■ **YOUR OBJECTIVE**: List every entry in the "Name" column of the table in the pull request thread on flexible Nova microversions, leaving out the column heading and the emoji.

■ **PROVIDED PASSAGE**:
○ ○ ○ ○

WIP: ✨ Flexible Nova microversions #1567

lentzi90 · 2023-05-29T08:11:44Z

This is related to the proposal in #1565 and is just meant as a discussion starter for now. If you have any comments, ideas or suggestions, please feel free to comment here or in #1565.

What this PR does / why we need it:

Use a list of supported versions instead of a single hard coded one. The list can be filtered based on specific feature requirements (e.g. usage of server tags). The version to use is then picked from the intersection of this list and what the server supports.

Which issue(s) this PR fixes (optional, in fixes #<issue number>(, fixes #<issue_number>, ...) format, will close the issue(s) when PR gets merged):
Fixes #1448

Special notes for your reviewer:

Please confirm that if this PR changes any image versions, then that's the sole change this PR makes.

TODOs:

squashed commits
if necessary:
- includes documentation
- adds unit tests

/hold

k8s-ci-robot · 2023-05-29T08:11:45Z

Skipping CI for Draft Pull Request.
If you want CI signal for your change, please convert it to an actual PR.
You can still manually trigger a test run with /test all

netlify · 2023-05-29T08:11:50Z

✅ Deploy Preview for kubernetes-sigs-cluster-api-openstack ready!

Name	Link
🔨 Latest commit	`3ab8a84`
🔍 Latest deploy log	https://app.netlify.com/sites/kubernetes-sigs-cluster-api-openstack/deploys/671b608060318d000834abd1
😎 Deploy Preview	https://deploy-preview-1567--kubernetes-sigs-cluster-api-openstack.netlify.app
📱 Preview on mobile	Toggle QR Code... Use your smartphone camera to open QR code link.

To edit notification comments on pull requests, go to your Netlify site configuration.

○ ○ ○ ○

■ **RAW DATA**:

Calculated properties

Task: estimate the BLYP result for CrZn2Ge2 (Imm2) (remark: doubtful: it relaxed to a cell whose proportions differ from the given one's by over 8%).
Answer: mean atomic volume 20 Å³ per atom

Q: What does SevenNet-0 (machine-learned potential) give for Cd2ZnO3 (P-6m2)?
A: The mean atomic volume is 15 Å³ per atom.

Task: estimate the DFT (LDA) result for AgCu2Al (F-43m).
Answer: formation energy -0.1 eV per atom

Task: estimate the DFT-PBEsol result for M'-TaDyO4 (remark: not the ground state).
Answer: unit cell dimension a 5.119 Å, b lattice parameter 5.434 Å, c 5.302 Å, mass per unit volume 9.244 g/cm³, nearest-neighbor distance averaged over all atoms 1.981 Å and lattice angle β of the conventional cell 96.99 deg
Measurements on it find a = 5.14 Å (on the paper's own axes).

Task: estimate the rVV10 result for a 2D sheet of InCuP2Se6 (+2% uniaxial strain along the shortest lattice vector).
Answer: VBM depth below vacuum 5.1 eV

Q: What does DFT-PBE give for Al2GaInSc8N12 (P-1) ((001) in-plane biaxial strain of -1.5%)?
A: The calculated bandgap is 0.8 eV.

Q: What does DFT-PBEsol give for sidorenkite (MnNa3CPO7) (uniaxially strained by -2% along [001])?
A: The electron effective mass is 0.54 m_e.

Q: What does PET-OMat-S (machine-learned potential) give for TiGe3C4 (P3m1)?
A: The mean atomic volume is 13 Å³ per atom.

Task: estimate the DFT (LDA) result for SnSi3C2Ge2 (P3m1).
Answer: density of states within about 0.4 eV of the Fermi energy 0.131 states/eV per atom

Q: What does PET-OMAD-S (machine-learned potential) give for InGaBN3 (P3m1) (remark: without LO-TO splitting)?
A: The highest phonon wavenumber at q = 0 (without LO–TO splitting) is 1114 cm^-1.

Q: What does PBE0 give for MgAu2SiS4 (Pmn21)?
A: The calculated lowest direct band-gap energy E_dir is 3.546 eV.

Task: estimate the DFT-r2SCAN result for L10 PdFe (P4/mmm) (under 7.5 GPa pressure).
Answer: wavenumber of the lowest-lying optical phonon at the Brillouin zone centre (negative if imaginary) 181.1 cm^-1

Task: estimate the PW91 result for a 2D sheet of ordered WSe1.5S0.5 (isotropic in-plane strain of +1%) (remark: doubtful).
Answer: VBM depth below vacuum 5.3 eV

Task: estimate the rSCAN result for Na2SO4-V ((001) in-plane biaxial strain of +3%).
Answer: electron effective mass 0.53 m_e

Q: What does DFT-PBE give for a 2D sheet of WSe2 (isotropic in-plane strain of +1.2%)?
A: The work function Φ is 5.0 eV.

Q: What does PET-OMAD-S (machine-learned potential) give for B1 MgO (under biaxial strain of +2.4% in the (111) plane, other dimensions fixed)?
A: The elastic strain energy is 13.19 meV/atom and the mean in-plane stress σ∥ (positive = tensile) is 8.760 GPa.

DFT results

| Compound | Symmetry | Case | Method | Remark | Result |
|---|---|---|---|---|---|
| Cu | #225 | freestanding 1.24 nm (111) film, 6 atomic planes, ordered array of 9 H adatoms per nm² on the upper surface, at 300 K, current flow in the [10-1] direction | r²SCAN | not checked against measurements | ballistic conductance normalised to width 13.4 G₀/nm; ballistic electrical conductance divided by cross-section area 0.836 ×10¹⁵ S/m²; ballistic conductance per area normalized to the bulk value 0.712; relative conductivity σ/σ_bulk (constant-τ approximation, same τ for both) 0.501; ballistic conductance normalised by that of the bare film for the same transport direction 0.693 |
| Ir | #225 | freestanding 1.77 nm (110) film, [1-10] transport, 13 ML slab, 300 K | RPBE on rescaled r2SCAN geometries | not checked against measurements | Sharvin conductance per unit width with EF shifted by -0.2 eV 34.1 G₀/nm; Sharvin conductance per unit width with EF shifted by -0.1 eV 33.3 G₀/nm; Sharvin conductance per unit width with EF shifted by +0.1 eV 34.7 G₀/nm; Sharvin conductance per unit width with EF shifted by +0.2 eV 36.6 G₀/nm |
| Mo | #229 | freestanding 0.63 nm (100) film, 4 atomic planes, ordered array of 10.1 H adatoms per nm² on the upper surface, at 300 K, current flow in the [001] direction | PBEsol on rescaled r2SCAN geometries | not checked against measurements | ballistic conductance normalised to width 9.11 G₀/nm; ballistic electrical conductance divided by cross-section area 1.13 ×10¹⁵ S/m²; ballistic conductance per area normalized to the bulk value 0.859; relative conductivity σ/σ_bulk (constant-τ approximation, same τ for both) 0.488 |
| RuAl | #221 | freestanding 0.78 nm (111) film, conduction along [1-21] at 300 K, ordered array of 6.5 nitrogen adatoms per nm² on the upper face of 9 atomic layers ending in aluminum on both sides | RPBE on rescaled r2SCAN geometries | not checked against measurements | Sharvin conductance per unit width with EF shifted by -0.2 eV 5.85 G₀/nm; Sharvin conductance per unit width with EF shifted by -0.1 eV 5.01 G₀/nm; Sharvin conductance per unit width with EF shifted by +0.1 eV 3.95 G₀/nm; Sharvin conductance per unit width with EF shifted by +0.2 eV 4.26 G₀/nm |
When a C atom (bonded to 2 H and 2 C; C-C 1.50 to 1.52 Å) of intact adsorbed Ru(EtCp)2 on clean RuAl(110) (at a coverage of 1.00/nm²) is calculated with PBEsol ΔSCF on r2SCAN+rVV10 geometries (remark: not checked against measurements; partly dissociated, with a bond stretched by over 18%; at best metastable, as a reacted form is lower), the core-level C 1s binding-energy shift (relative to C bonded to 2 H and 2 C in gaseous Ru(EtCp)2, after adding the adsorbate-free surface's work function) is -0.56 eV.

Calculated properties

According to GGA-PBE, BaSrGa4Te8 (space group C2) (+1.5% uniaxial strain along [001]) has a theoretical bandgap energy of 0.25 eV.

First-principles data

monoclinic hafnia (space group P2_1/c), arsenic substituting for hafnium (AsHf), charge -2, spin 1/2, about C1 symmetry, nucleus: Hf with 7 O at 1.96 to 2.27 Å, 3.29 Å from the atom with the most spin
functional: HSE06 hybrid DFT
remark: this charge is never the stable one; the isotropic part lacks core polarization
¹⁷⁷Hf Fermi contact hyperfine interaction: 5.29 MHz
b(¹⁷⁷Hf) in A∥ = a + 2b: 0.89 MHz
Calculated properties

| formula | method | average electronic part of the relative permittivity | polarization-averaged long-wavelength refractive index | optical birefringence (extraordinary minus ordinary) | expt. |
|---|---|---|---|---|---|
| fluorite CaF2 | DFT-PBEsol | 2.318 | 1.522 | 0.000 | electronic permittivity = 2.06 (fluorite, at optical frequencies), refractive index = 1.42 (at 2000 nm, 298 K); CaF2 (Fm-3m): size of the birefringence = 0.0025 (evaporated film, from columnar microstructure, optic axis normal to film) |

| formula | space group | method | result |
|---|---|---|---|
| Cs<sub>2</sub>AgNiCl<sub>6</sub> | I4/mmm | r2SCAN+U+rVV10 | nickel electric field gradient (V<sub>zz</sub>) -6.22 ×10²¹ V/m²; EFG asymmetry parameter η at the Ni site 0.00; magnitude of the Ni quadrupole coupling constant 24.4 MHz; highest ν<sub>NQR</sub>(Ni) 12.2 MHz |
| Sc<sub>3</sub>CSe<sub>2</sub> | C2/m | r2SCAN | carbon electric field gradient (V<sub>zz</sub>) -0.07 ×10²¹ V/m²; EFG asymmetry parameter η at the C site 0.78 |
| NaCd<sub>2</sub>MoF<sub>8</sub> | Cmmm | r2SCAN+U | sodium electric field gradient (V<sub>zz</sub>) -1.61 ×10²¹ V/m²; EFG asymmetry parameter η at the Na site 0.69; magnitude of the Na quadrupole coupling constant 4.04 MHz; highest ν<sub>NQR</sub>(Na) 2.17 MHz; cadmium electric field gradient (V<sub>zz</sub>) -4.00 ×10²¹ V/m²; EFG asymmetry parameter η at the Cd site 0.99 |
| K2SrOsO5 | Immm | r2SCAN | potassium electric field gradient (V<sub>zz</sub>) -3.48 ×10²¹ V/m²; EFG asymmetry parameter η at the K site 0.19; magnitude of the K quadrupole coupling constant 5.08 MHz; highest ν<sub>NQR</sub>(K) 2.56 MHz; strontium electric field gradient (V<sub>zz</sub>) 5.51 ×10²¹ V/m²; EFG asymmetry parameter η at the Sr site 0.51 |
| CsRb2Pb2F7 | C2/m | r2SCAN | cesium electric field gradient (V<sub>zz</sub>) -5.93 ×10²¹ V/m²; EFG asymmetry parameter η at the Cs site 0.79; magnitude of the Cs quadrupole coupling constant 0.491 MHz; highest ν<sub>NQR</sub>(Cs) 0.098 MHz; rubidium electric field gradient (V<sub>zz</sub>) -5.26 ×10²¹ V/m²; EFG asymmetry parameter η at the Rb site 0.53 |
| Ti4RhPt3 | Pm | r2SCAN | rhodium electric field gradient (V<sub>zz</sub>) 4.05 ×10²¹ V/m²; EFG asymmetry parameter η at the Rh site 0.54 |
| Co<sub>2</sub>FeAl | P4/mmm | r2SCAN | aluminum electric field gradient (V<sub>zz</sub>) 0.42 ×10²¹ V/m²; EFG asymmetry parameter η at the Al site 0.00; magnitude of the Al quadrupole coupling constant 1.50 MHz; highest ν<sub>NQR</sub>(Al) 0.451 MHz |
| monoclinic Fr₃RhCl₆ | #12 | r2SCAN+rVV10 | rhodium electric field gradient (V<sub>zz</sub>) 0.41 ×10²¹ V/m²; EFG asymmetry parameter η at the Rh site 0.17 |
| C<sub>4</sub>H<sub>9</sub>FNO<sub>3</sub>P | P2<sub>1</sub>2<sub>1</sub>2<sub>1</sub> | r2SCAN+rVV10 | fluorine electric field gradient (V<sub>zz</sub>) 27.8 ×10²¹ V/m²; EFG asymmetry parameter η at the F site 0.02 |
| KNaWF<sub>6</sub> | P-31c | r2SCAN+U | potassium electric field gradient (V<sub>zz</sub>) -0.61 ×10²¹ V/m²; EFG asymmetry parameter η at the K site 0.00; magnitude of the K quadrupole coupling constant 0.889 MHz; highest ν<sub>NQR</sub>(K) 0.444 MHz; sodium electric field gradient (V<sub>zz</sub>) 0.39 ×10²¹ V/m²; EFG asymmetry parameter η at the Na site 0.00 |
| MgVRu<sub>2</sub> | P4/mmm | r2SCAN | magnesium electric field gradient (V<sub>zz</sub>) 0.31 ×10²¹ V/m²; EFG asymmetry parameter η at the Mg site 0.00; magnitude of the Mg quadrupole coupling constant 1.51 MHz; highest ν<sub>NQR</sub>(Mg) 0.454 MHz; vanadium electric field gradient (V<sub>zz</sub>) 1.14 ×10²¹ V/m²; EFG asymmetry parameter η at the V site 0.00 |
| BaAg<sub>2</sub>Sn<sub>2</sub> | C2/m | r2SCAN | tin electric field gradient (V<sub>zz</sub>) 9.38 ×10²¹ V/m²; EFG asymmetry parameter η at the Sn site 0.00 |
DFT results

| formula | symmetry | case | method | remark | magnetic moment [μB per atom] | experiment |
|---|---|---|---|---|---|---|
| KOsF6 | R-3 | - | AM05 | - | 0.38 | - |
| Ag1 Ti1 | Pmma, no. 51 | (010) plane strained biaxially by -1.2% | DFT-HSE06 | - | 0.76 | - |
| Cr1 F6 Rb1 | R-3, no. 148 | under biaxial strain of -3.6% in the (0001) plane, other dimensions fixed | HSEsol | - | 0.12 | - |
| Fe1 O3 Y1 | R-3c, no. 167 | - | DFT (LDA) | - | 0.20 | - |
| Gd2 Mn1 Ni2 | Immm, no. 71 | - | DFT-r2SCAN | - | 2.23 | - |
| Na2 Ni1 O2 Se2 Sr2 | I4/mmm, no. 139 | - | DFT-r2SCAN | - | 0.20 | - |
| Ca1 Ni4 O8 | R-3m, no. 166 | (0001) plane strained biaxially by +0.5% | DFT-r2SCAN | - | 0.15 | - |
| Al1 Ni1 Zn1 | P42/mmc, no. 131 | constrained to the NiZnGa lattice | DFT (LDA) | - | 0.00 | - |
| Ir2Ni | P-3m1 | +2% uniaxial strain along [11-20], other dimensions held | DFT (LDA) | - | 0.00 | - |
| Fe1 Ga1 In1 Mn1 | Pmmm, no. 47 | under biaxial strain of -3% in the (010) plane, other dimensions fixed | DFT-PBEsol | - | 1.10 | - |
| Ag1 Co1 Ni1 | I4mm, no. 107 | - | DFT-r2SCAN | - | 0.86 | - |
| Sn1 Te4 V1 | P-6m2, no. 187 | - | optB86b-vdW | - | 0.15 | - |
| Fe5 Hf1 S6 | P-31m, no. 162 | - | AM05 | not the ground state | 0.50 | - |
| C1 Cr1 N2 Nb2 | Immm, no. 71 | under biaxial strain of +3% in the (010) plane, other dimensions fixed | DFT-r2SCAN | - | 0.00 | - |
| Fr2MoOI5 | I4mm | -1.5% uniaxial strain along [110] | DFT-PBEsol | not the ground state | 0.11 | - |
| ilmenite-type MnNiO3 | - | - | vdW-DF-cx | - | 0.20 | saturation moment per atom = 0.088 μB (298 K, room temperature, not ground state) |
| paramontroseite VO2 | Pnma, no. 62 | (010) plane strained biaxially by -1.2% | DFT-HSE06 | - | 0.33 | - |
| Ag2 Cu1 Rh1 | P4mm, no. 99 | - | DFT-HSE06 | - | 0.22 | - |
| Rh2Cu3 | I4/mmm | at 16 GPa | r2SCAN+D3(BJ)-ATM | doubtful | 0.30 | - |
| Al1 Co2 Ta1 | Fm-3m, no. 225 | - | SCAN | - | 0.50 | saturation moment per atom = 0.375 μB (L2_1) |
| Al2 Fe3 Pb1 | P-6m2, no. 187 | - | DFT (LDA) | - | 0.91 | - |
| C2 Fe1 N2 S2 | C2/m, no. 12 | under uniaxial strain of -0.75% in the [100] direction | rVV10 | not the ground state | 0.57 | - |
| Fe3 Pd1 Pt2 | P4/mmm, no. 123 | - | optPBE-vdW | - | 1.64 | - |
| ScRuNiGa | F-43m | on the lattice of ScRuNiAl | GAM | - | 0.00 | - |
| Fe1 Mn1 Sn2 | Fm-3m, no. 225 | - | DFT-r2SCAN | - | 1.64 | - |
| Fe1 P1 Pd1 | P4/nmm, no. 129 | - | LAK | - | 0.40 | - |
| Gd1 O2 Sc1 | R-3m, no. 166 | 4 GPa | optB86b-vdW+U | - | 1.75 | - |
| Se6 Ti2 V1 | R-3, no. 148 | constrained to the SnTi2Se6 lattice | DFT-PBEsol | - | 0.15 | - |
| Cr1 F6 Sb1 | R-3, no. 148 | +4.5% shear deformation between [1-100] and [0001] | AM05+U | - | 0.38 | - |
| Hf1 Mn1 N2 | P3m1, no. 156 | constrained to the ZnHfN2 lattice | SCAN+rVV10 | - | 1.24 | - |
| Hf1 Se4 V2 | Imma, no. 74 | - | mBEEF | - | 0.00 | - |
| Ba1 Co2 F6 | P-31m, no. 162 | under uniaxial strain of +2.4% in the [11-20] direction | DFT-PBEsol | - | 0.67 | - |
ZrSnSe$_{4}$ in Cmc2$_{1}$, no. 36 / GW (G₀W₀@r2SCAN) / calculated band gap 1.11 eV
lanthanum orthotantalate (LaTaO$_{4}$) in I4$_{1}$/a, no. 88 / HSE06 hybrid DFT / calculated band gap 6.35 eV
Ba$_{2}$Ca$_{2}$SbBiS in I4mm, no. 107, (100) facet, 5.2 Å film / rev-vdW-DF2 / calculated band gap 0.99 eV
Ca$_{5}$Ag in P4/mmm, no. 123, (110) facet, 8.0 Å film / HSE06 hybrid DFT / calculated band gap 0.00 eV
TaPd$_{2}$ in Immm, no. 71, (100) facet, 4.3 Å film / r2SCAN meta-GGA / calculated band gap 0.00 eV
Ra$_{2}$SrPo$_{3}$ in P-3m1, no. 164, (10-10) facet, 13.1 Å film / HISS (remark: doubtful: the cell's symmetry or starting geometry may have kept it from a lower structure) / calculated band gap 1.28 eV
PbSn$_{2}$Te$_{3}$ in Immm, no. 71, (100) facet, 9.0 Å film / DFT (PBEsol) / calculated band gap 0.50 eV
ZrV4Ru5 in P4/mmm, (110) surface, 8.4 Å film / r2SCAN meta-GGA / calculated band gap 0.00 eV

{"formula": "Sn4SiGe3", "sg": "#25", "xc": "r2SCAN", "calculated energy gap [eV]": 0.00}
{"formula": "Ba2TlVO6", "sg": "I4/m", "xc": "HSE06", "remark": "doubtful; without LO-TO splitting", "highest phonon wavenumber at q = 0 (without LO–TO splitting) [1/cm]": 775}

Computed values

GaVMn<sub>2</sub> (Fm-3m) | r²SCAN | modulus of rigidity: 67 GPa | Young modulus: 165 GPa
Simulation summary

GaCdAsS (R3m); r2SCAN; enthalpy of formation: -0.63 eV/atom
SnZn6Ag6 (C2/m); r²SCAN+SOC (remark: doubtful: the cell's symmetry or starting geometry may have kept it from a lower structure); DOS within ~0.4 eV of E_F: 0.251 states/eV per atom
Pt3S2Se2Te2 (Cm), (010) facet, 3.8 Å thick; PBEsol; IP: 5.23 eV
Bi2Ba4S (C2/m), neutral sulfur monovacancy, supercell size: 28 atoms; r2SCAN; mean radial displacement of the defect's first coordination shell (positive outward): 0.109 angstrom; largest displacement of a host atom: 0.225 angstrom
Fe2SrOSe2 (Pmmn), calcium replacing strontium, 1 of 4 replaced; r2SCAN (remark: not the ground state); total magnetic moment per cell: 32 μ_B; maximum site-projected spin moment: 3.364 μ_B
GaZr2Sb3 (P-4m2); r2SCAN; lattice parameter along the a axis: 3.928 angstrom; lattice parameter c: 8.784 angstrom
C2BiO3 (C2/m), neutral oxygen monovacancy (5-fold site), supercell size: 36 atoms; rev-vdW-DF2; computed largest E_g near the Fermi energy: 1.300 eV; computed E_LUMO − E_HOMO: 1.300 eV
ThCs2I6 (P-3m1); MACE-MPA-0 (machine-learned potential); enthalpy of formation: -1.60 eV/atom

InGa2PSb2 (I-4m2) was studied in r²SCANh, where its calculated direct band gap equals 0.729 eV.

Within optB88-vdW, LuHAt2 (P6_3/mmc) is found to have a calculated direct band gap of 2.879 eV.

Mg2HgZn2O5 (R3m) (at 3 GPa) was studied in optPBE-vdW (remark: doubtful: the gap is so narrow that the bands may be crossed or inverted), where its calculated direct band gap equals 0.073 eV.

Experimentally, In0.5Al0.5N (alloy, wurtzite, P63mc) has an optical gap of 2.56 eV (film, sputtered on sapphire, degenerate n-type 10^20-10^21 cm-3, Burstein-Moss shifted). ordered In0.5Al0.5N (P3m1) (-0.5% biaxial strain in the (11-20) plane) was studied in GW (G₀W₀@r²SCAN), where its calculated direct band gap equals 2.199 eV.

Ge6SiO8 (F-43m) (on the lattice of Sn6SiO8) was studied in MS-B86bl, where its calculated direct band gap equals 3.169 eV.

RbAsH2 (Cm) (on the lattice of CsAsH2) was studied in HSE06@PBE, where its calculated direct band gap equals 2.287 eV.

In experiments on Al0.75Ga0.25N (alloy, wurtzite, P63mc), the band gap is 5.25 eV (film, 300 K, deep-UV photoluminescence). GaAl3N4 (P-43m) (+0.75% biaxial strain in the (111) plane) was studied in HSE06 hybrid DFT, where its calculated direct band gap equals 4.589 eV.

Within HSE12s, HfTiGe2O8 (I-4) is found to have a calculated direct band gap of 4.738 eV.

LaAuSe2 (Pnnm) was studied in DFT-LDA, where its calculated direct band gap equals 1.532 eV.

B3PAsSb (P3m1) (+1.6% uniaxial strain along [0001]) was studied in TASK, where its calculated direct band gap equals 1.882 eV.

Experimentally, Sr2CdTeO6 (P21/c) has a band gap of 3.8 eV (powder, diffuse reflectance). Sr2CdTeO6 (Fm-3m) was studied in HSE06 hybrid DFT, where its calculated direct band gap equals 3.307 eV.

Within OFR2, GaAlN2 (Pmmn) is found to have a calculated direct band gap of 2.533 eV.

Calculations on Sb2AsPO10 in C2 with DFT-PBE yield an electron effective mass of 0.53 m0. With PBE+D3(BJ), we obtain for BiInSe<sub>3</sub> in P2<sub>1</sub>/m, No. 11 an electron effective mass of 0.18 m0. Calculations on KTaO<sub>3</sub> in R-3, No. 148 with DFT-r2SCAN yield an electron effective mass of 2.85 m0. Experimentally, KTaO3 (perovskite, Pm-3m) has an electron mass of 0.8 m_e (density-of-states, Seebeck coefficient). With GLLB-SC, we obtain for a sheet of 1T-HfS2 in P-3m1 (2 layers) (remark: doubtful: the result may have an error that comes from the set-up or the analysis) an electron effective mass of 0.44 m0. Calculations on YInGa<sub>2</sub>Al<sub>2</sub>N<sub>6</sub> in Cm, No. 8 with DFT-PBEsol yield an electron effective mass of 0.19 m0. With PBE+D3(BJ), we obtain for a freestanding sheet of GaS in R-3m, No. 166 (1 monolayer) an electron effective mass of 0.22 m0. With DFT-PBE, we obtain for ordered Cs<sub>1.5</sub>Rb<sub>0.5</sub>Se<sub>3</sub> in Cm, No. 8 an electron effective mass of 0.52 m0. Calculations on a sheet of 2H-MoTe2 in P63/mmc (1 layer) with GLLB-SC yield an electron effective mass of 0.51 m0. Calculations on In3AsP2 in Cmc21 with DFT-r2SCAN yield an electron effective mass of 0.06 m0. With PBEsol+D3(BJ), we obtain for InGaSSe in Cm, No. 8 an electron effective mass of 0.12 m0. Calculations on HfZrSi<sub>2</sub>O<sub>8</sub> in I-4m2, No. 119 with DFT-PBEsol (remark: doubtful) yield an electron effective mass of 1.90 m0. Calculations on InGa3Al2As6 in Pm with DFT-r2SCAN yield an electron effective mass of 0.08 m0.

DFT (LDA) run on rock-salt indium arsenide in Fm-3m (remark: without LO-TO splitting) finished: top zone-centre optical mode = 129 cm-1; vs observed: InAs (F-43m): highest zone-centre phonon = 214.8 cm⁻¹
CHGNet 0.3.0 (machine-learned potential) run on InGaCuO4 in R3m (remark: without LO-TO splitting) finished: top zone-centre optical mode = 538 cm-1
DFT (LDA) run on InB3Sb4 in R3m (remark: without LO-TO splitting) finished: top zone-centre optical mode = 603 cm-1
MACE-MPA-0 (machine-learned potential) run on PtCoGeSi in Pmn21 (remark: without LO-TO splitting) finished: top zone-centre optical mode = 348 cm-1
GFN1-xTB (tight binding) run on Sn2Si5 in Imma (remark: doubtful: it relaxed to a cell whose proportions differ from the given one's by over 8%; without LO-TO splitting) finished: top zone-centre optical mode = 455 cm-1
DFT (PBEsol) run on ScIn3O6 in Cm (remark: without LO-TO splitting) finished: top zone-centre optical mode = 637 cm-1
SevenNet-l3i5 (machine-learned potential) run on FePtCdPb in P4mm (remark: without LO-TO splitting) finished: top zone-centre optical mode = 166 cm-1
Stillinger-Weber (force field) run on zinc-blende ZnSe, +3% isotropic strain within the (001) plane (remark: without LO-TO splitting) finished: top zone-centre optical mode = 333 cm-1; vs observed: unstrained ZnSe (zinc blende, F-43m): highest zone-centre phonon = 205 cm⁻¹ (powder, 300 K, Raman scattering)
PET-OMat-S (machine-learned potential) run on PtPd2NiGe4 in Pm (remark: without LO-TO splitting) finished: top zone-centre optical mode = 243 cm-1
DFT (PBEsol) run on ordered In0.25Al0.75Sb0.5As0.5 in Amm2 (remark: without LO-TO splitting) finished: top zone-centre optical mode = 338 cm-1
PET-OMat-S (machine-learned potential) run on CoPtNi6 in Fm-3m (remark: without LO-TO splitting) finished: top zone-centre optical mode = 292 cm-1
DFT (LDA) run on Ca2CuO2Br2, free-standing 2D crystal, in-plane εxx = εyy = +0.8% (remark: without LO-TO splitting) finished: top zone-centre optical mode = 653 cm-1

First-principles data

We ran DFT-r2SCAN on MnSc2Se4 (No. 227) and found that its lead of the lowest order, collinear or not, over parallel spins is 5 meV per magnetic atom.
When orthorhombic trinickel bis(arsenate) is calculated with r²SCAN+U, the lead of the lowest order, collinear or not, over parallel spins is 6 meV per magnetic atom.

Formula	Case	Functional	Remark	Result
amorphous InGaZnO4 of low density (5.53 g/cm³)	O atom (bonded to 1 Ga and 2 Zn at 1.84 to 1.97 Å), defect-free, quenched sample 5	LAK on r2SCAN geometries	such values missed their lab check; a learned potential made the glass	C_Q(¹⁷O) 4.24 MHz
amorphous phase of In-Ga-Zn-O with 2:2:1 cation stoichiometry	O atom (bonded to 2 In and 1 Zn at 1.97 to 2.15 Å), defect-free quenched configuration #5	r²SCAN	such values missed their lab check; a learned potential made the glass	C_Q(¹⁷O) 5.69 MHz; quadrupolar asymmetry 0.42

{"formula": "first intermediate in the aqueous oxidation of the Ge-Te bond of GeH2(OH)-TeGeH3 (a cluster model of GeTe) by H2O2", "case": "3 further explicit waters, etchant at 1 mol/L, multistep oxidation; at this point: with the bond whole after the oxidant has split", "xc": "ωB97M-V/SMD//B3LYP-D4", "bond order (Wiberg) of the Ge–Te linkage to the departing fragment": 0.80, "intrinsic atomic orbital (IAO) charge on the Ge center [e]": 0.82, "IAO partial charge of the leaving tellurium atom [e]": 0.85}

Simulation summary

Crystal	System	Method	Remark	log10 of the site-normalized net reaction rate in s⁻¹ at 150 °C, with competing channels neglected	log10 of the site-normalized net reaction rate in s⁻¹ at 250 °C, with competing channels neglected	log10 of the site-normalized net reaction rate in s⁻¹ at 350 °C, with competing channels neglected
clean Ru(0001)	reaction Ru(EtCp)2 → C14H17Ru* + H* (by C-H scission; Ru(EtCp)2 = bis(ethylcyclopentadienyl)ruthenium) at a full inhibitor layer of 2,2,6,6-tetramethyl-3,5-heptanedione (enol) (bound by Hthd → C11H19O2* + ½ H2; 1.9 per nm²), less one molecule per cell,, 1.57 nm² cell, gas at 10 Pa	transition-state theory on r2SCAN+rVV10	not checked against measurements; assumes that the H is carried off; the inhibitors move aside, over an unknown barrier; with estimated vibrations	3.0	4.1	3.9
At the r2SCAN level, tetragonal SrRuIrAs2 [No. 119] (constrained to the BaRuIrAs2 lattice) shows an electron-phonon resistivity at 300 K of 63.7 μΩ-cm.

○ ○ ○ ○

■ **RESPONSE BOX**:
- Latest commit
- Latest deploy log
- Deploy Preview
- Preview on mobile